Employing thread, paint, and occasionally polyurethane, Brian Wills creates work that emphasizes the notion that line and color are to be experienced instead of simply observed. One at a time individual strands of thread are laboriously wrapped around wood substrates, eventually creating surfaces that vibrate and shift depending on available light and a viewer’s motion approaching a work. This tension between the fragile and the fixed offers illusions of movement, curve, and dimension. Wills (b. 1970) lives and works in Los Angeles, CA. He received his BA from Denison University, his MA from Harvard University, and JD from Harvard Law School. His work has been exhibited in numerous gallery exhibitions including TOTAH, New York, NY; Quint Gallery, La Jolla, CA; Ochi Gallery, Sun Valley, ID; and was included in Swells of Californian Light and Space Artists held simultaneously at Petzel Gallery and Metro Pictures in New York. Wills work has been included in institutional exhibitions including the Underground Museum, Los Angeles, CA; Torrance Art Museum, Torrance, CA; Museum of Contemporary Art San Diego, San Diego, CA; and the Frederick R. Weisman Art Foundation, Los Angeles, CA. Wills' work is included in numerous public and private collections including The Jarl Mohn Family Foundation, Los Angeles, CA; Palm Springs Art Museum, Palm Springs, CA; The Estee Lauder Collection, New York, NY; and Fundación/Colección Jumex, Mexico City, Mexico.

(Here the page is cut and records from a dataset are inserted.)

DFT results

orthorhombic InCo₆Fe₅ [Immm], (001) in-plane biaxial strain of -1.6%; hybrid DFT (HSE06); net spin moment: 2.1 μB/atom
Mn2NbB4 [Immm]; PET-OMat-S (machine-learned potential); lowest ω_opt(Γ) (< 0 if imaginary): 208.7 cm⁻¹
Cs2CoF5 [P4/mmm]; DFT (PBEsol); near-Fermi-level density of states (DOS, window half-width ≈ 0.4 eV): 0.507 states/eV per atom; modulus of rigidity (Hill average): 11.64 GPa; Hill-averaged Young's modulus: 30.15 GPa; maximum local spin moment: 2.992 μB; ν_H: 0.295
trigonal ordered Cd₀.₅Zn₀.₅SiO₃ [P3m1]; hybrid DFT (HSE06); threshold energy for strong absorption (10 per micrometer): 4.212 eV; reflectivity at 589 nm: 10.91 %; 589 nm refractive index: 1.984; extinction coefficient at 589 nm: 0.058; 193 nm refractive index: 2.044; extinction coefficient at 193 nm: 0.375
monoclinic SnZnAg₂S₃Te [Cm], under +4.5% shear between [100] and [010]; DFT (r2SCAN); E(ε) − E(0): 1.316 meV per atom; shear stress: 0.376 GPa
tetragonal CoMn₄Ta₅ [P4/mmm]; DFT (PBEsol) (remark: without LO-TO splitting); maximum zone-center phonon frequency (no LO-TO splitting): 289 cm⁻¹
GaB3N2P2, sheet, +2% uniaxial strain in its plane, at right angles to a shortest lattice vector; vdW-DF3-opt2 (remark: doubtful); E_vac − E_CBM: 3.7 eV
YCoGa5 [P4/mmm]; HISS; average volume per atom: 17 A^3/atom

Simulation summary

1. CuAuNiSn₂ intermetallic (P3m1): DFT (PBEsol) density of states within about 0.2 eV of the Fermi energy 0.314 states/eV per atom, Voigt–Reuss–Hill shear modulus 37.16 GPa, E_VRH 100.8 GPa, C11 166.1 GPa, C12 102.0 GPa, C13 74.34 GPa
2. NbCu₃Al intermetallic (Cmcm): SG4 density of states within about 0.2 eV of the Fermi energy 0.462 states/eV per atom
3. Sc3Au2Al2Zn2 (Cm): optB88-vdW density of states within about 0.2 eV of the Fermi energy 0.611 states/eV per atom
4. Ru4CuAl5 (P4/mmm), -3% uniaxial strain along [100]: DFT (PBEsol) density of states within about 0.2 eV of the Fermi energy 0.597 states/eV per atom, E(ε) − E(0) 8.022 meV/atom, uniaxial stress (+ tensile, − compressive) -6.563 GPa
5. Ru₂PtPdNi₄ intermetallic (Pmm2): rMS-RPBEl density of states within about 0.2 eV of the Fermi energy 1.610 states/eV per atom
6. SiPd₂ (I4/mmm), [100], [001] shear strain component = +1.12%: DFT (PBEsol) density of states within about 0.2 eV of the Fermi energy 0.351 states/eV per atom, E(ε) − E(0) 0.387 meV/atom, stress in shear 0.798 GPa
7. SrAuAs (P-6m2): vdW-DF3-opt2 density of states within about 0.2 eV of the Fermi energy 0.146 states/eV per atom
8. iron carbodiimide (P6₃/mmc): PBEsol+SOC (remark: not the ground state) density of states within about 0.2 eV of the Fermi energy 0.562 states/eV per atom, maximum local spin moment 3.467 μ_B, largest magnitude of the atomic orbital moment μL 0.073 μ_B
9. scandium indium telluride ScIn₂Te₄ (R3̄m): MGGAC density of states within about 0.2 eV of the Fermi energy 0.499 states/eV per atom
10. TiV₂Cr intermetallic (Fm3̄m): r2SCAN+SOC density of states within about 0.2 eV of the Fermi energy 1.606 states/eV per atom
11. Cr3B4 (Immm): DFT (PBEsol) density of states within about 0.2 eV of the Fermi energy 0.641 states/eV per atom
12. W₃Mo₄ intermetallic (Fmm2), uniaxial [001] strain of -1.6%: DFT (r2SCAN) density of states within about 0.2 eV of the Fermi energy 0.513 states/eV per atom, E(ε) − E(0) 4.492 meV/atom, uniaxial stress (+ tensile, − compressive) -5.675 GPa
13. Ti₂VNi₃ intermetallic (R3̄m), uniaxial [11̄00] strain of -1%: DFT-LDA density of states within about 0.2 eV of the Fermi energy 1.356 states/eV per atom
14. tantalum gallium chloride Ta₂GaCl₆ (C2/m), lattice fixed to that of V₂GaCl₆: N12 density of states within about 0.2 eV of the Fermi energy 0.086 states/eV per atom
15. FeZn intermetallic (P4/mmm): vdW-DF-cx+SOC density of states within about 0.2 eV of the Fermi energy 0.502 states/eV per atom, maximum local spin moment 2.329 μ_B, largest magnitude of the atomic orbital moment μL 0.058 μ_B
16. Co₅Ni₃ intermetallic (Cmmm), uniaxial [100] strain of +2.25%, laterally clamped: DFT (r2SCAN) density of states within about 0.2 eV of the Fermi energy 0.880 states/eV per atom, spin polarization near EF -69.75 %, maximum local spin moment 1.950 μ_B, uniaxial stress (+ tensile, − compressive) 5.377 GPa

When NaLiPdSe2 (No. 36) is calculated with r²SCAN, the Li NQCC (absolute value) is 0.083 MHz and the highest nuclear quadrupole resonance frequency of lithium is 0.042 MHz. When Rb3SmHo2Te6 (No. 12) is calculated with HSE (remark: 4f levels left out), the calculated bandgap is 1.93 eV. We ran r²SCAN on Au6InGa (No. 123) and found that its volume-normalized absorption cross section of a small nanosphere in water (400–700 nm) is 23 μm²/μm³ and its volume-normalized absorption cross section of a small nanosphere in water (700–1350 nm) is 2.9 μm²/μm³. When EuGe2I6 (No. 12) is calculated with r2SCAN+rVV10, the electron band mass is 0.53 m_e. We ran HSE on BaAg5S4 (P-1) and found that its largest absolute integrated magnetization in any S atomic sphere is 0.21 μB and its largest absolute integrated magnetization in any Ag atomic sphere is 0.11 μB. We ran r²SCAN on Rb2CrTe3O12 (No. 166) and found that its ΔEf is -1.48 eV per atom. We ran r2SCAN+rVV10 shifted to the HSE06 gap on NaTl3Np3S8 (R-3m) and found that its calculated energy difference ΔE (absorption onset minus band gap) is 0.43 eV, its direct absorption onset at α = 10 μm⁻¹ is 2.98 eV, its direct absorption coefficient at 589 nm is 0.00 per μm and its limiting efficiency of a 0.5-micrometre-thick solar cell based on the direct absorption spectrum is 13.0 %. We ran r2SCAN+rVV10 on C24H16Cl4I2N4O4Ru2 (No. 2) and found that its splitting of the top two valence bands is 0.00 eV.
DFT results

| Formula | Symmetry | Method | Result |
|---|---|---|---|
| Ni9GeSb2 | P4/mmm, #123 | DFT-LDA | density of states N(E) averaged over approximately EF ± 0.4 eV 0.689 states/eV per atom |
| Mo2S3 | P2_1/m, #11 | SOGGA11 | calculated energy gap 0.00 eV |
First-principles data

Within r²SCAN, ordered AlAs₀.₅P₀.₅ (space group P3m1) (P3m1 atomic arrangement with 33% mixed pairs) (remark: doubtful: it includes the strain energy of another functional's geometry) is found to have an energy of formation of -0.68 eV/atom.

Within DFT-LDA, YLiS₂O₈ (space group Amm2) (10 GPa) is found to have a lattice constant a of 6.366 Å, a lattice constant b of 6.489 Å, a lattice constant c of 5.895 Å, a density of 3.927 g/cm³ and a mean distance to the nearest neighbour of 1.566 Å.

GaAlInP₃ (space group P3m1) (P3m1 atomic arrangement with 33% mixed pairs) was studied in PET-OMAD-S+D3(BJ) (machine-learned potential), where its volume equals 21.3 Å³/atom.

Within r²SCAN, SrSnO3 (space group P4/mbm) (remark: doubtful: it includes the strain energy of another functional's geometry) is found to have an energy relative to the Pm-3m structure of -19.99 meV/atom.

GeSb (space group Pm-3m) was studied in PET-OMAD-S (machine-learned potential), where its volume equals 22.2 Å³/atom.

Within MACE-MPA-0 (machine-learned potential), ζ-Nb₄C₃ is found to have a volume of 12.6 Å³/atom.

NbRu₂Pt (space group Fm3̄m) was studied in RPBE (remark: without LO-TO splitting), where its top optical phonon equals 137 cm-1.

Within GGA-PBE, Sr₂TiRuO₆ (space group P4/mmm) (10 GPa) is found to have a lattice constant a of 3.866 Å, a lattice constant c of 7.804 Å, a density of 5.982 g/cm³, a mean distance to the nearest neighbour of 2.087 Å and a mean distance from the Ti site to its 6 nearest neighbours of 1.929 Å.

Calculated properties

* tetragonal Sr<sub>2</sub>HfSe<sub>4</sub> [I4/mmm]: r2SCAN meta-GGA formation energy -1.88 eV per atom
Calculated properties

crystal	space group	method	remark	result
La2SnS5	Pbam	r2SCAN+rVV10 with independent particles and HSE06's gap, where absorption reaches 1 per μm	by direct transitions alone, 0.18 eV above the indirect gap	E(α = 1 μm⁻¹) 0.76 eV
PrFeOS₂	#57	r²SCAN	4f moments left out	largest local moment 3.44 μB; saturation magnetization 0.00 T; energy of the lowest non-ferromagnetic order relative to the ferromagnetic state -213 meV per magnetic atom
Computed values

TaZn$_8$ (I4/mmm), (110) facet, d$_{slab}$ = 11.6 Å by DFT-r2SCAN => specific surface energy 1.05 J/m^2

Task: estimate the r2SCAN meta-GGA result for CaGaGeH [P3m1].
Answer: atomic volume 17.6 Å3/atom
Measurements on it find a volume of 17.90 Å³/atom (diffraction).

Task: estimate the DFT (PBE) result for BiMnO3 [R3m] (-3% biaxial strain in the (11-20) plane).
Answer: unit cell dimension c 6.928 angstrom, theoretical density 8.293 g cm⁻³, average nearest-neighbor distance 2.007 angstrom, shortest O–X distance (X in the first shell) 1.923 angstrom, maximum distance from O to its first-shell neighbors 2.259 angstrom and ε⊥ (normal to the (11-20) plane) 2.309 %
Experimentally, unstrained BiMnO3 (perovskite) has a density of 8.43 g/cm³ (from unit-cell volume).

Task: estimate the DFT (PBE) result for tetragonal Al2LaLuO6 [I-42m].
Answer: lattice constant a 5.306 angstrom, unit cell dimension c 7.578 angstrom, theoretical density 7.221 g cm⁻³, average nearest-neighbor distance 2.007 angstrom, shortest O–X distance (X in the first shell) 1.895 angstrom and maximum distance from O to its first-shell neighbors 1.924 angstrom

Q: What does DFT (PBEsol) give for SnSi11 [C222] (at 3 GPa)?
A: The calculated bandgap is 0.00 eV.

Formula & Space group & Functional & Optical anisotropy Δn & Refractive index & observed \\
\hline
RbLuHgSe3 & #63 & r2SCAN, of the electrons alone, at long wavelengths & 0.487 & 2.393 & - \\
high-pressure delta-vanadium pentoxide & - & r2SCAN, of the electrons alone, at long wavelengths & 0.837 & 2.844 & V2O5 (Pmmn): refractive index 2.42 \\
Cs2SnGeBr6 & #160 & r2SCAN, of the electrons alone & 0.021 & 2.490 & - \\
LiGeBr3 & #148 & r2SCAN, of the electrons alone, at long wavelengths & 0.092 & 2.152 & - \\
potassium tetrafluoroborate (KBF4) & #141 & r2SCAN, of the electrons alone, at long wavelengths & 0.018 & 1.326 & KBF4 (Pnma): size of the birefringence 0.001; KBF4 (avogadrite, Pnma): refractive index 1.3 (at 589 nm) \\
lanthanum oxyiodide (LaOI) & #129 & r2SCAN, of the electrons alone, at long wavelengths & 0.128 & 2.130 & - \\
K3AgSe2 & #167 & r2SCAN, of the electrons alone, at long wavelengths & 0.270 & 1.874 & - \\
Be(N3)Cl & #13 & r2SCAN, of the electrons alone, at long wavelengths & 0.281 & 1.712 & - \\
LaBi2O4Cl & #123 & r2SCAN, of the electrons alone & 0.171 & 2.291 & - \\
WMoO6 & #7 & r2SCAN, of the electrons alone, at long wavelengths & 0.372 & 2.344 & - \\
Ge2P2S6 & P21/c & r2SCAN, of the electrons alone, at long wavelengths & 0.416 & 2.554 & - \\
Na2AlBS4 & #13 & r2SCAN, of the electrons alone, at long wavelengths & 0.083 & 2.036 & - \\
Li2Br3O2(ClO2) & #2 & r2SCAN, of the electrons alone & 0.271 & 1.839 & - \\
RbScTe4 & #125 & r2SCAN, of the electrons alone, at long wavelengths & 1.577 & 3.317 & - \\
InAlTe2 & #31 & r2SCAN, of the electrons alone, at long wavelengths & 0.698 & 3.460 & - \\
thallium selenite (Tl2SeO3) & #8 & r2SCAN, of the electrons alone, at long wavelengths & 0.110 & 2.148 & - \\
BaCaCdSb2 & #36 & r2SCAN, of the electrons alone, at long wavelengths & 0.094 & 3.250 & - \\
K2PtS2 & Immm & r2SCAN, of the electrons alone, at long wavelengths & 0.847 & 2.240 & - \\
AcScO3 & #160 & r2SCAN, of the electrons alone, at long wavelengths & 0.041 & 2.005 & - \\
CaPb3Br8 & #215 & r2SCAN, of the electrons alone & 0.000 & 2.156 & - \\
gallium(III) sulfide (Ga2S3) & #59 & r2SCAN, of the electrons alone & 0.249 & 2.241 & Ga2S3 (β, monoclinic, Cc): size of the birefringence 0.0239 (single crystal) \\
RbNaBe2F6 & #1 & r2SCAN, of the electrons alone, at long wavelengths & 0.015 & 1.350 & - \\
rubidium hexafluorozirconate (Rb2ZrF6) & #164 & r2SCAN, of the electrons alone & 0.020 & 1.482 & - \\
BaPtS2 & P4/mbm & r2SCAN, of the electrons alone, at long wavelengths & 0.628 & 2.819 & - \\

Sarah Zapata makes work with labor-intensive processes such as handweaving, rope coiling, latch hooking, and sewing by intersecting theories of gender and ethnicity with pre-colonial histories and techniques. Using meditative, mechanical means, Zapata’s sculptures and installations deal with the multiple facets of her complex identities: a Texan living in Brooklyn, a lesbian raised as an evangelical Christian, a first generation American of Latin American descent, a contemporary artist inspired by ancient civilizations, and an artist challenging the history of craft as “women’s work” within the realm of art. Recent institutional exhibitions include Museo MATE in Lima, Peru; Ogden Museum of Southern Art in New Orleans; the New Museum, El Museo del Barrio, Museum of Art and Design, Leslie-Lohman Museum of Gay and Lesbian Art all located in New York; Boston University in Massachusetts; and LAXART in Los Angeles. Zapata’s work is currently on view in the groundbreaking exhibition Latinx Abstract at BRIC House in Brooklyn, NY.